Does $E^{x,t}(f(X_T))$ solve a PDE if $f$ is not continuous? Many books [see below for references] explore the connections between partial differential equations and expectation values.
Assume $X$ is a diffusion with generator $A$, then they conclude, that under certain conditions, the function $u(t,x):=E^{t,x}(f(X_T))$ is the solution to the following Cauchy problem:
$$\begin{gather} \frac{\partial u}{\partial t}+Au=0, \text{ on } [t,T)\times\mathbb R \\
 u(T,x) = f(x), \text{ on } \mathbb R\end{gather} \tag{1}$$
More genereal versions of this are usually called the Feynman-Kac theorem.
Questions 
Do you have a reference where $f$ is not required to be continuous?
I have never (expect for the case where $X$ is a Brownian Motion) found any theorem that did not require $f$ to be continuous. Why?
Apart from rigorous treatments (as in the mentioned books), most people seem not to care about $f$'s continuity. (e.g. the Wikipedia entry on the Kolmogorov backward equations, and many more). Are they wrong?
What about piecewise continous $f$? Is the problem to trivial and to specialized for the cited books? 
My understanding
If for the process $X$ has a transition density $p(t,x,s,y)$ that is in $C^{1,2}$ for fixed $s,y$  (which seems to be the case under similar conditions as for the Feynman-Kac theorem), then
$$ u(t,x) = \int f(y) p(t,x,T,y) dy $$
and $u$ is also in $C^{1,2}$ by Leibniz's integral rule for bounded $f$ and thus should also solve (1).
Is this correct?
References
Oksendal, Stochastic Differential Equations
Karatzas and Shreve, Brownian Motion and Stochastic Calculus
Friedman, Stochastic differential equations and applications
 A: For a probabilistic and analytic treatment to your questions check out: 


*

*Chapter 1 of Second Order PDE's in Finite and Infinite Dimension.

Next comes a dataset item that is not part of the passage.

3.424532], [7.381427, -2.442662, 3.635363], [7.371408, 0.076755, 3.424532], [7.447542, 2.476685, 3.413434], [3.727325, 6.166087, 12.910554], [6.116328, -1.21301, 12.910554], [6.569716, 2.634435, 12.372114], [8.611227, 1.246739, 12.613641], [3.273936, 2.318642, 12.372114], [6.827404, 0.895169, 10.70718], [1.554691, 2.195083, 10.663146], [8.288962, 2.757994, 10.663146], [3.016248, 4.057908, 10.70718], [7.381427, -2.442662, 10.919651], [8.611227, 1.246739, 8.87483], [3.197563, 2.259417, 8.900961], [2.73465, 5.611119, 8.863568], [7.109003, -0.658041, 8.863568], [6.64609, 2.69366, 8.900961], [2.943904, 3.92635, 7.13091], [4.921826, 2.476539, 7.20268], [6.899749, 1.026727, 7.13091], [1.471121, 2.005464, 7.150343], [8.372531, 2.947613, 7.150343], [7.106127, -0.772812, 5.496041], [6.59999, 2.766983, 5.476586], [8.611227, 1.246739, 5.276297], [3.243662, 2.186094, 5.476586], [2.737526, 5.725889, 5.496041], [2.511918, 0.035429, 14.48557], [7.331735, 4.917648, 14.48557], [4.881838, 0.01121, 14.533486], [7.381427, -2.442662, 14.526067], [4.961814, 4.941867, 14.533486], [3.703826, 1.262074, 16.193807], [6.141517, -1.21076, 16.208961], [3.702136, 6.163838, 16.208961], [6.139826, 3.691004, 16.193807], [3.692026, -1.212862, 16.240728], [4.921826, 2.476539, 0.029019], [4.917463, 4.924714, 0.027124], [2.455411, 0.032385, 0.021574], [7.388241, 4.920693, 0.021574], [4.92619, 0.028363, 0.027124], [6.138712, 3.692111, 1.760741], [3.692026, -1.212862, 1.699375], [3.704941, 1.260966, 1.760741], [6.163652, -1.233922, 1.757998], [3.680001, 6.187, 1.757998], [7.32161, 4.92612, 3.424532], [4.921972, -0.049177, 3.413434], [4.921826, 2.476539, 3.622712], [4.92168, 5.002255, 3.413434], [2.522043, 0.026957, 3.424532], [5.079723, 0.828648, 12.372114], [4.76393, 4.124429, 12.372114], [1.232278, 1.282037, 12.910554], [3.692026, -1.212862, 12.613641], [8.611375, 3.67104, 12.910554], [4.64037, 5.843674, 10.663146], [6.503196, 4.382116, 10.70718], [3.340456, 0.570961, 10.70718], [5.203282, -0.890597, 10.663146], [4.921826, 2.476539, 10.60946], [3.692026, -1.212862, 8.87483], [8.056406, 4.663715, 8.863568], [5.138948, 0.752275, 8.900961], [4.704705, 4.200802, 8.900961], [1.787246, 0.289362, 8.863568], [5.392901, -0.974166, 7.150343], [7.381427, -2.442662, 7.242369], [4.450752, 5.927243, 7.150343], [6.371638, 4.454461, 7.13091], [3.472014, 0.498616, 7.13091], [4.631382, 4.154703, 5.476586], [1.672476, 0.292238, 5.496041], [3.692026, -1.212862, 5.276297], [8.171177, 4.660839, 5.496041], [5.212271, 0.798374, 5.476586]]}}], "run_times": ["r²SCAN equation of state in the DFT code (1 atoms): 30 s on 16 vCPUs (AMD EPYC).", "vibrations with the learned potential PET-OMat (108 atoms): 71 s on 16 vCPUs (AMD EPYC).", "search for sites, and vibrations, with the learned potential PET-OMat, 4 runs (88 to 108 atoms): 119 to 329 s each on 16 vCPUs (AMD EPYC).", "r²SCAN relaxation, 5 runs (100 to 108 atoms): 260 to 707 s each on 16 vCPUs (AMD EPYC).", "search for the boundary's structure with the learned potential PET-OMat, 3 runs (88 to 100 atoms): 43 to 80 s each on 16 vCPUs (AMD EPYC, Intel Xeon).", "r²SCAN relaxation, 7 runs (88 to 100 atoms): 182 to 1,375 s each on 60 vCPUs (AMD EPYC)."]}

S. Cerrai. Springer, 2001 

*Chapter 2 of Analytical Methods for Markov Semigroups. L. Lorenzi, M. Bertoldi, CRC Press, 2006.
respectively.  I believe both references treat the Kolmogorov equation where time flows forward, not backwards as in (1), but that is a minor difference.  

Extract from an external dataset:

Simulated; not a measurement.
{"formula": "Lu(IO3)F2", "space_group": "C2", "property": "effective masses", "method": {"name": "r²SCAN without spin–orbit coupling or phonons, as the bare bands' conductivity masses, averaged over each edge's carriers at 300 K", "program": "The DFT code and BoltzTraP2 26.3.1", "known_error": "In our tests against HSE06 with spin–orbit coupling, r²SCAN's mean masses were 8% off for the electrons of 12 semiconductors and 13% off for the holes of nine, which were mostly too light."}, "notes": ["A carrier's mass is the harmonic mean over directions.", "The distance to the next band is the least at one k-point, among the states within 0.1 eV of the edge.", "Spin–orbit coupling on its heavy atoms can change the masses markedly.", "r²SCAN puts lutetium's filled 4f level too high, so it may form the valence top here or mix into it, where a real crystal's doesn't.", "Coordinates of k are in the reciprocal axes of the conventional cell.", "The remaining notes are on the crystal's structure and ground state.", "The gap in r²SCAN is typically 20 to 30% too narrow, by our tests.", "With spin–orbit coupling a gap in r²SCAN is usually too narrow, so it needn't be nearer the real one than the gap without."], "values": {"electron_mass_mₑ": 2.2, "electron_masses_by_direction_mₑ": {"normal to the bc plane": 1.4, "along c": 2.5, "along b": 3.7}, "electron_density_of_states_mass_mₑ": 2.2, "effective_density_of_conduction_states_at_300_K_per_cm3": 8.3e+19, "conduction_bottom_at": "zone-boundary point k = (1, 0, −0.5)", "distance_to_the_next_conduction_band_eV": 0.43, "hole_mass_mₑ": 2.3, "hole_masses_by_direction_mₑ": {"at 27° from [101]": 1.1, "along b": 2.8, "at 13° from [10−1]": 25}, "hole_density_of_states_mass_mₑ": 4.1, "effective_density_of_valence_states_at_300_K_per_cm3": 2.1e+20, "valence_top_at": "Γ", "distance_to_the_next_valence_band_eV": 0.34}, "structure": {"cell": {"a": 12.259, "b": 5.258, "c": 5.794, "beta": 101.26}, "sites": [["Lu", "4c", 0.1128, 0, 0.3415], ["I", "4c", 0.1325, 0.462, 0.8621], ["O", "4c", 0.0821, 0.1832, 0.6838], ["O", "4c", 0.1043, 0.3691, 0.1456], ["O", "4c", 0.2208, 0.8762, 0.0862], ["F", "2a", 0, 0.868, 0], ["F", "2b", 0, 0.7564, 0.5], ["F", "4c", 0.22, 0.6936, 0.5346]], "relaxed_in": "r²SCAN", "starting_structure": "a guess, made by putting other elements into another crystal's structure, and relaxing or resizing it with learned potentials"}, "ground_state": {"method": "r²SCAN", "program": "dft", "energy_above_hull_meV_per_atom": 3, "magnetic_order": "none"}, "run_times": {"this_property": ["r²SCAN single point with band energies, 5 runs (14 atoms, 50 k-points): from 13 s (bands at 82 k-points) to 37 s (bands at 320 k-points) on 16 vCPUs (Intel Xeon), summing to 2.5 min.", "BoltzTraP2, band interpolation and Boltzmann transport (14 atoms, 5 bands, 606 irreducible k-points): 10 s on 4 vCPUs (AMD EPYC).", "Together these used 40 vCPU-minutes."]}}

For example, Cerrai shows that if the coefficients of the generator are of class $C^k$, then for any $t>0$ and for any $f \in B_b(\mathbb{R}^n)$, the function $P_t f(x) = \mathbb{E}_x (f(X_t))$ is $k$-times differentiable and its derivatives up to order $k$ are bounded in the supremum norm; for precise assumptions see Hypotheses 1.1-1.3.  Let me emphasize the proof of this regularizing property of the semigroup $P_t$ relies on the fact that the diffusion term is not degenerate, see Hypothesis 1.3.  In addition, Theorem 1.6.2 states that the function $P_t f(x)$ solves (1), however, it requires that $f \in C_b(\mathbb{R}^n)$.